Sexual Abuse Prevention Taught in Lower Elementary

K5+students+participate+in+a+recent+workshop+designed+to+protect+them+from+sexual+abuse.

Valentina Garcés Botero

K5 students participate in a recent workshop designed to protect them from sexual abuse.

As a consequence of the risks of sexual abuse, The Columbus School established a sexual abuse prevention program that involves students from K4 to 1st grade led by Counselors Ana Maria Mendoza and Patricia Henao.

The counselors teach basic values and then go in-depth about human anatomy, culture, and diversity. The program is taught during Character Counts classes every 15 days. 

“In order for these topics to make sense to children, we start by talking about values, problem-solving, and managing emotions so that when we get to this specific topic they have a base that can withstand the density of this topic,” Mendoza said. 

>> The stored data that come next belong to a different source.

Task: estimate the ML-r2SCAN result for Ti$_4$MnInGa$_2$ (Pmmm, no. 47).
Answer: plasma frequency 2.73 eV

Task: estimate the ML-r2SCAN result for amorphous W48Ni23P15Ta14 (remark: a learned potential made the glass; the modulus is about 15% above a fully relaxed glass's).
Answer: tensile modulus 203 GPa

Q: What does ML-r2SCAN+rVV10 give for a film of PbS(100) on Ca$_2$GeO$_4$(100) (remark: this method failed a lab check)?
A: The work of separation is 0.74 J/m2.

Task: estimate the ML-r2SCAN+rVV10 with HSE06 band edges result for the ZrNi$_3$(0001)/RbNdSe$_2$(0001) interface (remark: this method failed a lab check; 4f levels left out).
Answer: n-type SBH 2.49 eV

Q: What does ML-r2SCAN+rVV10 with HSE06 band edges give for SiO$_2$(101) (I$\bar{4}$2d)/CsNdSe$_2$(0001) (R$\bar{3}$m) (remark: 4f levels left out)?
A: The hole barrier from SiO$_2$ into CsNdSe$_2$ is -5.73 eV.

Q: What does ML-r2SCAN give for PrSiO$_2$N (C2/c, no. 15)?
A: The G-modulus is 66 GPa.

Q: What does ML-r2SCAN with hybrid band edges give for the a-Sc$_{0.8}$Ho$_{0.2}$O$_{1.09}$N$_{0.27}$/Ge$_7$Sn insulator-semiconductor interface (remark: a learned potential made the glass; this method failed a lab check; 4f levels left out)?
A: The conduction band discontinuity (Sc$_{0.8}$Ho$_{0.2}$O$_{1.09}$N$_{0.27}$ relative to Ge$_7$Sn) is 2.64 eV.

Task: estimate the ML-r2SCAN result for YCuHfSe$_4$ (Imma, no. 74).
Answer: m$_h$ 0.55 m_0

Task: estimate the ML-r2SCAN+rVV10 result for dicesium zinc tetrachloride (Cs$_2$ZnCl$_4$) (I$\bar{4}$3d, no. 220).
Answer: m$_h$ 3.3 m_0

Q: What does ML-HSE06 + SOC give for the Al$_x$Ga$_{1-x}$N (x = 0.8125)–In$_x$Al$_{1-x}$N (x = 0.25) heterointerface, pseudomorphic on GaN(10$\bar{1}$0) (remark: this method failed a lab check)?
A: The hole barrier from Al$_{0.8125}$Ga$_{0.1875}$N into In$_{0.25}$Al$_{0.75}$N is -0.25 eV.

Q: What does ML-r2SCAN+rVV10 give for a TaC(100) contact to single-layer SnSe$_2$?
A: The unrelaxed W$_{sep}$ is 1.24 J/m2.

Q: What does ML-HSE06 + SOC give for the In$_{0.375}$Ga$_{0.625}$As$_{0.8125}$Sb$_{0.1875}$–In$_{0.3125}$Al$_{0.6875}$As$_{0.875}$Sb$_{0.125}$ heterointerface, pseudomorphic on GaAs$_{0.5}$Sb$_{0.5}$(001) (remark: this method failed a lab check)?
A: The hole barrier from In$_{0.375}$Ga$_{0.625}$As$_{0.8125}$Sb$_{0.1875}$ into In$_{0.3125}$Al$_{0.6875}$As$_{0.875}$Sb$_{0.125}$ is 0.38 eV.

{"formula": "ordered Li₀.₅Rb₀.₅Br", "sg": "R3̄m, rhombohedral", "xc": "ML-DFT (r2SCAN)", "estimated E_gap [eV]": 5.0}
{"formula": "a-La₈₂N₁₂O₆ (density 2.374 g/cm³)", "xc": "ML-DFT (r2SCAN)", "remark": "a learned potential made the glass", "static relative permittivity εr": 18}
Values estimated by a neural network for materials that may not exist:

Compound & Method & Remark & Material density [g/cc] \\
\hline
a-Hf$_{0.58}$Lu$_{0.42}$O$_{1.11}$N$_{0.453}$ & ML-r2SCAN+rVV10 & a learned potential made the glass & 9.72 \\
a-In$_2$P$_{15}$Se$_{83}$ & ML-r2SCAN+rVV10 & a learned potential made the glass & 4.05 \\
a-Ge$_4$Te$_{91}$Se$_5$ & ML-r2SCAN+rVV10 & a learned potential made the glass & 5.65 \\
a-(SiO$_2$)$_{0.61}$(Bi$_2$O$_3$)$_{0.22}$(HfO$_2$)$_{0.171}$ & ML-r2SCAN+rVV10 & a learned potential made the glass & 5.75 \\
a-Co$_9$Si$_{79}$B$_{12}$ & ML-r²SCAN & a learned potential made the glass & 4.04 \\
a-Ti$_{0.47}$La$_{0.24}$Hf$_{0.17}$B$_{0.12}$O$_{1.149}$N$_{0.447}$ & ML-r2SCAN+rVV10 & a learned potential made the glass & 5.63 \\
a-(ZrO$_2$)$_{0.749}$(Al$_2$O$_3$)$_{0.117}$(SiO$_2$)$_{0.134}$ & ML-r2SCAN+rVV10 & a learned potential made the glass & 4.73 \\
a-(HfO$_2$)$_{0.83}$(MgO)$_{0.17}$ & ML-r2SCAN+rVV10 & a learned potential made the glass & 8.81 \\
Mg$_{45}$Nb$_{18}$P$_{37}$ metallic glass & ML-r²SCAN & a learned potential made the glass & 3.32 \\
amorphous Co56Fe13Mo8B23 & ML-r²SCAN & a learned potential made the glass & 8.30 \\
amorphous B66La29Si5 oxide & ML-r2SCAN+rVV10 & a learned potential made the glass & 3.84 \\
a-Ba$_{28}$Sc$_{11}$Ge$_{36}$Sb$_{25}$ & ML-r2SCAN+rVV10 & a learned potential made the glass & 5.16 \\
Co$_{79}$Na$_{21}$ metallic glass & ML-r²SCAN & a learned potential made the glass & 6.23 \\
a-Al$_{17}$Se$_{83}$ & ML-r2SCAN+rVV10 & a learned potential made the glass & 4.04 \\
amorphous W60Si31La9 oxide & ML-r2SCAN+rVV10 & a learned potential made the glass & 4.72 \\
a-(In$_2$O$_3$)$_{0.439}$(ZnO)$_{0.259}$(SnO$_2$)$_{0.201}$(SiO$_2$)$_{0.101}$ & ML-r2SCAN+rVV10 & a learned potential made the glass & 6.38 \\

Estimates, from a fitted model

# ML-estimated elastic constant C44 [GPa]; ML-estimated volume per atom [Å³ per atom]; ML-estimated thermal conductivity [W/(m K)]; ML-estimated melting point T_m [K]
Ga8 Mn4 Sm1: 52, 15.9, 9.0, 1200
Bi0.89Sb0.11: 15, 35, 8.0, 570
Mo0.6O0.4: 100, 12.0, 13.6, 1800
Mo3Sb5.49Te1.51 (Im-3m): 74, 22, 4.03, 1500
Be2FeTeCl11: 6.5, 26, 1.06, 470
Al6 Ce1: 52, 19.8, 28.6, 1500
Ag2 F11 Ge2 K1: 12, 14.3, 0.89, 660
Se0.93Te0.07: 19, 28, 0.96, 520
B2 C1 Fe2 Ho1: 71, 10.8, 15.9, 2000
MgCd2V2S11Rh2: 32, 19.9, 1.81, 1300
Cu0.92Au0.08: 74, 12.2, 240, 1300
Cr1 N1 O4: 28, 11.9, 4.15, 900
Au1 I3: 8, 38, 0.71, 500
Cr1 Ga2: 43, 14.8, 12.1, 1000
Au4 Ni1: 54, 15.7, 101, 1200
Al1 Nb1 Ti1: 67, 17.0, 13.7, 1900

* AlSb0.875As0.125/Cd0.3125Mg0.6875S0.125Te0.875, strained to Hg0.3125Mg0.6875Te (001): ML-HSE06+SOC (remark: this method failed a lab check) valence band step from Cd0.3125Mg0.6875S0.125Te0.875 to AlAs0.125Sb0.875 1.00 eV
* C16H16Ag2F6N2O6S4 in P-1: ML-r2SCAN+rVV10 effective mass of holes 8.0 m_e
* (21-30) ErInO3 surface in P63cm: ML-DFT (r2SCAN) (remark: 4f levels left out) ionization energy 5.81 eV
* amorphous Si53Sc33Al9La5 oxynitride with 31% N: ML-DFT (r2SCAN) (remark: a learned potential made the glass) E_form -2.60 eV/atom
* RbSmZnTe3 in Cmcm: ML-r2SCAN+rVV10 compression modulus 22.0 GPa
* tetragonal CuAlS2(103)/orthorhombic Ca3AsN(100) stack: ML-r2SCAN+rVV10 with HSE06 band edges valence band step from Ca3AsN to CuAlS2 -1.51 eV
* Tl3Ga9O2Te13 in P-6: ML-DFT (r2SCAN) static k value 23.2
* cubic RuSi(110)/rhombohedral Al2O3(01-12), coincidence cell 3: ML-r2SCAN+rVV10 (remark: this method failed a lab check) interfacial work of separation 1.32 J m⁻²
* GaOI (2L): ML-r2SCAN+rVV10 (remark: this method failed a lab check) work of adhesion 0.232 J m⁻²
* Np4Si3Se in I4/mmm: ML-DFT (r2SCAN) compression modulus 73 GPa
* Ba2TeO5 in P21: ML-hybrid DFT (HSE06) optical dielectric constant 3.36
* (0001) Ba3Bi2Te2Se4 surface in R-3m, from the bulk band edges: ML-r2SCAN+rVV10 ionization energy 5.60 eV
* LuBi3O6 in P-1: ML-DFT (r2SCAN) (remark: without LO-TO splitting) highest phonon wavenumber at q = 0 (without LO–TO splitting) 639 cm⁻¹
* Np7Tl8CdCl45 in P2: ML-hybrid DFT (HSE06) predicted E_g 1.41 eV
* Br4RuCu3 in P4/mmm, interchange of one Cu atom and one Ru atom, charge: 0: ML-DFT (r2SCAN) formation energy of a close antisite pair 1.00 eV
* LaLuO3/K0.5Ag0.5Nb0.75Sb0.25O3, strained to SrZr0.75Ti0.25O3 (001): an ML model of a dielectric-dependent hybrid+SOC (remark: this method failed a lab check) conduction band step from LaLuO3 to K0.5Ag0.5Nb0.75Sb0.25O3 -3.88 eV
* PtV on amorphous Al2O3: ML-DFT (r2SCAN) (remark: a learned potential made the glass) W_sep (unrelaxed) 2.11 J m⁻²
* TiSn3O8 in Immm, Al substitutional on Ti: ML-hybrid DFT (HSE06) (remark: further charges may be stable) (0/−) charge transition level above the VBM 0.54 eV
* Zr(0001)/SnS monolayer: ML-r2SCAN+rVV10 with HSE06 band edges (remark: this method failed a lab check) electron injection barrier 1.06 eV
* orthorhombic ZrSi2(001)/rhombohedral CaCO3(10-14) interface: ML-r2SCAN+rVV10 with HSE06 band edges (remark: this method failed a lab check) electron injection barrier 3.10 eV
* Sr2Y15In12Sn13 in Fm-3m: ML-DFT (r2SCAN) compression modulus 58 GPa
* Cu2AlBS4 in I-4, Be substitutional on B, in the growth that favours it most: ML-r2SCAN with HSE06 band edges (remark: further charges may be stable) defect formation energy at mid-gap -0.39 eV
* (2 0 1) Sr2CoGaN surface in P4/mmm: an ML model of the study of adsorption in HSE06+D4 (starting from r2SCAN's structures) F* adsorption energy ΔE_ads (hybrid DFT, HSE06+D4) -2.67 eV
* Ba2Pd3P3 in Immm: ML-DFT (r2SCAN) resistivity ρ at 300 K 53 μΩ·cm
* HfS2 (2L): ML-r2SCAN+rVV10 (remark: this method failed a lab check) work of adhesion 0.273 J m⁻²
* (1 0 -1) LaBiAl2O6 surface in C2: ML-r2SCAN+D4 ionization energy 6.24 eV
* fluorite-type BaF2(110) with a Pb(111) overlayer: ML-r2SCAN+rVV10 with HSE06 band edges electron injection barrier 3.76 eV
* B-type pentoxide-type Nb2O5(110) with a Re(0001) overlayer: ML-r2SCAN+rVV10 with HSE06 band edges electron injection barrier 0.82 eV
* (1 1 1) MgMoO4 surface in P-1: ML-r2SCAN+U+rVV10 ionization energy 7.53 eV
* (0 1 1) Ir2Mg surface in Pnma: ML-BEEF-vdW, on RPBE's structures ΔE_ads of O* (DFT, BEEF-vdW) -0.52 eV
* cubic ErMg(100)/cubic RuSi(100): ML-r2SCAN+rVV10 (remark: this method failed a lab check) interfacial work of separation 3.76 J m⁻²
* glassy Si0.47Ta0.31Y0.22O1.02N0.68: ML-DFT (r2SCAN) (remark: a learned potential made the glass) predicted electronic band gap taking tail states into account 2.73 eV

The threat is real as approximately 5.4 million kids and teenagers are victims of sexual abuse per month. This program is is required by Colombian law and has been taught for almost 20 years. TCS  prefers to use it as a development program for students in the Early Years.  

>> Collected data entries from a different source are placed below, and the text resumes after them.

Fm3̄m CdO(100)/I4̄2d CuInSe₂(110) heterojunction
functional: ML-r2SCAN+rVV10 with HSE06 band edges
valence band step from CuInSe₂ to CdO: -1.14 eV

P42/nmc Zn3P2(101) on R-3m SrZrN2(10-14)
functional: ML-r2SCAN+rVV10 with HSE06 band edges
valence band step from SrZrN₂ to Zn₃P₂: 0.86 eV

P4/nmm CaHBr(001) on R-3m YOF(0001)
functional: ML-r2SCAN+rVV10 with HSE06 band edges
valence band step from YOF to CaHBr: 0.22 eV

Fm3̄m LiF(100)/P3̄m1 CaMg₂Bi₂(101̄1) heterojunction
functional: ML-r2SCAN+rVV10 with HSE06 band edges
valence band step from CaMg₂Bi₂ to LiF: -7.25 eV

F4̄3m ZnS(110)/P6₃/mmc InSe(0001) heterojunction
functional: ML-r2SCAN+rVV10 with HSE06 band edges
valence band step from InSe to ZnS: -1.00 eV

Ia-3 Y2O3(110) on Fm-3m CeO2(110)
functional: ML-r2SCAN+rVV10 with HSE06 band edges
valence band step from CeO₂ to Y₂O₃: -0.16 eV

Pnma SrHfO₃(001)/I4₁/amd ZrSiO₄(110) heterojunction
functional: ML-r2SCAN+rVV10 with HSE06 band edges
valence band step from ZrSiO₄ to SrHfO₃: 0.40 eV

Pnma Sb₂Se₃(100)/I4̄2d CuInSe₂(110) heterojunction, lattice match 2
functional: ML-r2SCAN+rVV10 with HSE06 band edges
valence band step from CuInSe₂ to Sb₂Se₃: -0.62 eV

1. V2Ga3Fe3Cu4O12 (P21), at 300 K: ML-r2SCAN+U lattice thermal conductivity in 100 nm grains 3.5 W/(m K)
2. O$_8$PTcY$_2$ (I$\bar{4}$m2), evaluated at temperature T = 300 K: ML-r2SCAN lattice thermal conductivity in 100 nm grains 5 W/(m K)
3. Cs4CaZn3F12 (Imma), at 300 K: ML-r2SCAN lattice thermal conductivity in 100 nm grains 1.1 W/(m K)
4. MoN$_3$Y (C2/c), evaluated at temperature T = 300 K: ML-r2SCAN lattice thermal conductivity in 100 nm grains 4.1 W/(m K)
5. BCa$_3$N$_3$ (P4/mmm), evaluated at temperature T = 300 K: ML-r2SCAN lattice thermal conductivity in 100 nm grains 8 W/(m K)
6. BiGd$_3$O$_6$ (R$\bar{3}$m), evaluated at temperature T = 300 K: ML-r2SCAN lattice thermal conductivity in 100 nm grains 2.2 W/(m K)
7. EuGaO$_3$ (Pnma), evaluated at temperature T = 300 K: ML-r2SCAN lattice thermal conductivity in 100 nm grains 4.0 W/(m K)
8. Cd$_2$MgS$_3$ (Imm2), evaluated at temperature T = 300 K: ML-r2SCAN lattice thermal conductivity in 100 nm grains 3.8 W/(m K)
9. KNd2CuSe4 (Cmcm), at 300 K: ML-r2SCAN lattice thermal conductivity in 100 nm grains 1.3 W/(m K)
10. GaO$_4$V (Cmcm), evaluated at temperature T = 300 K: ML-r2SCAN lattice thermal conductivity in 100 nm grains 8 W/(m K)
11. SeO3 (Pc), at 300 K: ML-r2SCAN lattice thermal conductivity in 100 nm grains 2.4 W/(m K)
12. AgAs$_2$CrSe$_6$ (C2), evaluated at temperature T = 300 K: ML-r2SCAN+rVV10 lattice thermal conductivity in 100 nm grains 0.6 W/(m K)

“It is a job that the school is doing in terms of diversity and inclusion. It is a very organic issue that one part is a legal requirement, but we as a school do not do it from that perspective we do it from the need for development and sharing,” Mendoza said.

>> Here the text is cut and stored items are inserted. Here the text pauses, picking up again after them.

Formula  Symmetry  Theory  Predicted electronic band gap [eV]
CuTcF7  C2/c  ML-DFT-HSE06  2.68
Ba2Nb3O8  C2/m  ML-DFT-HSE06  1.17
Cs3HfPo3BiTe  Amm2, #38  ML-DFT-HSE06  1.57
Cu2Sc2Ge4O13  P21/m, #11  ML-evGW0  4.71
Cs2SrSiO4  P21/m, #11  ML-DFT-HSE06  5.24
C9H13N3O4  P-1, #2  ML-evGW0  5.87
C17H16O3S  P-1, #2  ML-DFT-HSE06  3.96
HgCd7In16Cl32  C2/m, #12  ML-HSEsol  2.61
Mg5(PO4)3F  P1, #1  ML-DFT-HSE06  6.99
Li6YS5At  P1  ML-DFT-HSE06  2.73
BaAu2InSe4  I222, #23  ML-DFT-HSE06  0.00
Cs4TlCa2BiO6  P21, #4  ML-DFT-HSE06  3.06
Ni2NI  C2/c, #15  ML-DFT-HSE06  1.36
Ag2In2HfTiS8  R3, #146  ML-DFT-HSE06  1.55
LaRuSbO6  P-31c, #163  ML-DFT-HSE06  2.04
BaPdS2  Cmcm, #63  ML-DFT-HSE06  1.12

# A fitted model's guesses for materials that may not exist

| Compound | Space group | Theory | Distance to the next valence band [eV] |
|---|---|---|---|
| Ba2SrCaLa2Al2Se10 | P21/c | ML-r²SCAN | 0.003 |
| Na₁₀OSe₄ | I4/m, No. 87 | ML-r2SCAN+rVV10 | 0.001 |
| GaLaO₄Zn | R3m, No. 160 | ML-r²SCAN | 0.001 |
| F₆InNaSr | P3̄1c, No. 163 | ML-r²SCAN | 0.000 |
| Al₄OSTe₄ | P6₁, No. 169 | ML-r2SCAN+rVV10 | 0.006 |
| Br₂H₁₂Sr₇ | P6̄, No. 174 | ML-r²SCAN | 0.004 |
| B₂BaO₆Tc | R3̄m, No. 166 | ML-r²SCAN | 0.196 |
| C₂H₃AgN₄S | P2₁/c, No. 14 | ML-r2SCAN+rVV10 | 0.000 |
| CuF₈Ta | P2/c, No. 13 | ML-r2SCAN+rVV10 | 0.000 |
| InS₄SrTl | Cmcm, No. 63 | ML-r²SCAN | 0.035 |
| BeMoN₄Sr₂ | Pmn2₁, No. 31 | ML-r²SCAN | 0.017 |
| N₁₀Si₄Sn₂U | Pnnm, No. 58 | ML-r²SCAN | 0.006 |
| NbOP | Fdd2, No. 43 | ML-r²SCAN | 0.171 |
| BaMoN₄Sr₂ | Pmn2₁, No. 31 | ML-r²SCAN | 0.008 |
| BrMoO₄Sc | C2/m, No. 12 | ML-r²SCAN | 0.386 |
| S₇Sc₂SnY₂ | P1, No. 1 | ML-r²SCAN | 0.843 |
| AgF₆Fr | R3̄m, No. 166 | ML-r²SCAN | 0.017 |
| AuF₈Na₅ | I4̄, No. 82 | ML-r²SCAN | 0.239 |
| HO₅Rb₅Si | C2/m, No. 12 | ML-r²SCAN | 0.002 |
| CCl₂Mo₂ | P3̄m1, No. 164 | ML-r2SCAN+rVV10 | 0.077 |
| Ba2AlVO6 | P3 | ML-r²SCAN | 0.026 |
| KP | P2₁2₁2₁, No. 19 | ML-r2SCAN+rVV10 | 0.012 |
| Cl₂N₃Sr₃Ta | P6₃cm, No. 185 | ML-r²SCAN | 0.006 |
| CsOS | P1, No. 1 | ML-r2SCAN+rVV10 | 0.375 |
| Cr₃Li₂Se₁₀ | Cc, No. 9 | ML-r²SCAN | 0.011 |
| Cs₃NbSe₃Te | R3m, No. 160 | ML-r2SCAN+rVV10 | 0.002 |
| CdGdRbTe₃ | Cmcm, No. 63 | ML-r2SCAN+rVV10 | 0.053 |
| Cd₃K₂O₁₀Ti₃ | C2/c, No. 15 | ML-r²SCAN | 0.005 |
| C₄H₁₄O₈P₂Cd | C2/c, No. 15 | ML-r2SCAN+rVV10 | 0.002 |
| CuMgNdS₃ | P2₁/m, No. 11 | ML-r²SCAN | 0.217 |
| BaSr₃Te₄ | Pmn2₁, No. 31 | ML-r2SCAN+rVV10 | 0.003 |
| Cs₇Rb₇S₉ScSe₁₄Si₇ | Pmn2₁, No. 31 | ML-r2SCAN+rVV10 | 0.005 |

Estimates from a network trained on simulations for known or invented materials:

Q: What does ML-r²SCAN+rVV10 give for the palladium–arsenic anti-site defect pair in As3 Pd2 in R-3m (charge: 0)?
A: The formation energy of a pair of neighbouring anti-site defects is 1.58 eV.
# Neural-network predictions for real and hypothetical materials (not simulated directly)

La₂Dy₄IrPt (space group Amm2, no. 38) | ML-DFT (r2SCAN) | shear modulus: 22.1 GPa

Surrogate-model predictions for real and hypothetical materials (not simulated directly).

Task: estimate the ML-r2SCAN meta-GGA result for the interface between GaPb and amorphous SiO₂ (remark: a learned potential made the glass; this method failed a lab check).
Answer: metal gate effective work function 4.01 eV

Task: estimate the ML-r2SCAN meta-GGA result for crystalline Pd3Ta on amorphous Al2O3 (remark: a learned potential made the glass; this method failed a lab check).
Answer: metal gate effective work function 4.61 eV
ML-DFT (r2SCAN) predicts that InAu$_6$Co$_2$ (C2/m, monoclinic) has a plasma frequency of 4.57 eV.
ML-r2SCAN+rVV10 predicts that GeAs$_2$PAu$_2$O$_2$ (Cm, monoclinic) has a plasma frequency of 2.90 eV.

compound  space group  method  estimated band gap [eV]
MgRhB  Pnma  ML-DFT-r2SCAN  0.0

Estimates, from a fitted model

# ML-estimated Young's modulus [gigapascals]; ML-estimated highest Raman-active frequency [cm⁻¹]; ML-estimated volume per atom [Å³]; ML-estimated ΔH_f [eV/atom]; ML-estimated shear modulus [GPa]
Mn2.7Ge1.3N0.86 = 179 560 12.44 -0.30 70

The school provides parents with basic information on the topic and they inform them about the content demonstrated in the program. Webinars guide parents through the process of supporting their children and gaining more knowledge. This is so, parents can add-on to the content at home. 

“Before starting these classes we meet with the parents and give them specific information about the stage of development and we tell them what we see at school. For parents to prepare and once we start talking about it at school, parents have the argument to continue talking about the context with their children at home,” Mendoza said.

Even though the topic is new to children, counselors are impressed that kids have taken this program really well. The kids participate and seem very interested to learn this new topic. Mendoza and Henao gather information to teach it in diverse ways so kids enjoy and learn from every lesson. Things like games, discussions, and word games help kids process information.

“The impact is positive since the discussions that take place in class are based on the questions they ask, on the doubts that the subject generates,” Henao said.

The students are taught to apply 3 rules if someone does anything that makes them uncomfortable; say no, walk away and look for help. 

“This has created a positive impact since it is not something that only includes children but also parents. Being a topic that is spoken naturally, children tend to understand it and be able to interpret it in a good way, we want to teach that all this makes a protection factor,” Henao said.

Sexual abuse prevention helps develop knowledge, skills, behaviors, this promotes health and safety. Teaching sexual prevention reduces future sexual abuse and helps students understand what is right or wrong.

“I just had a class where a girl asked, ‘If I go with my parents to where the doctor and the doctor asks permission from my mom and dad to check the private parts, the doctor can do it.’ They are those exceptions and that naturalness in which they see this topic,” Henao said.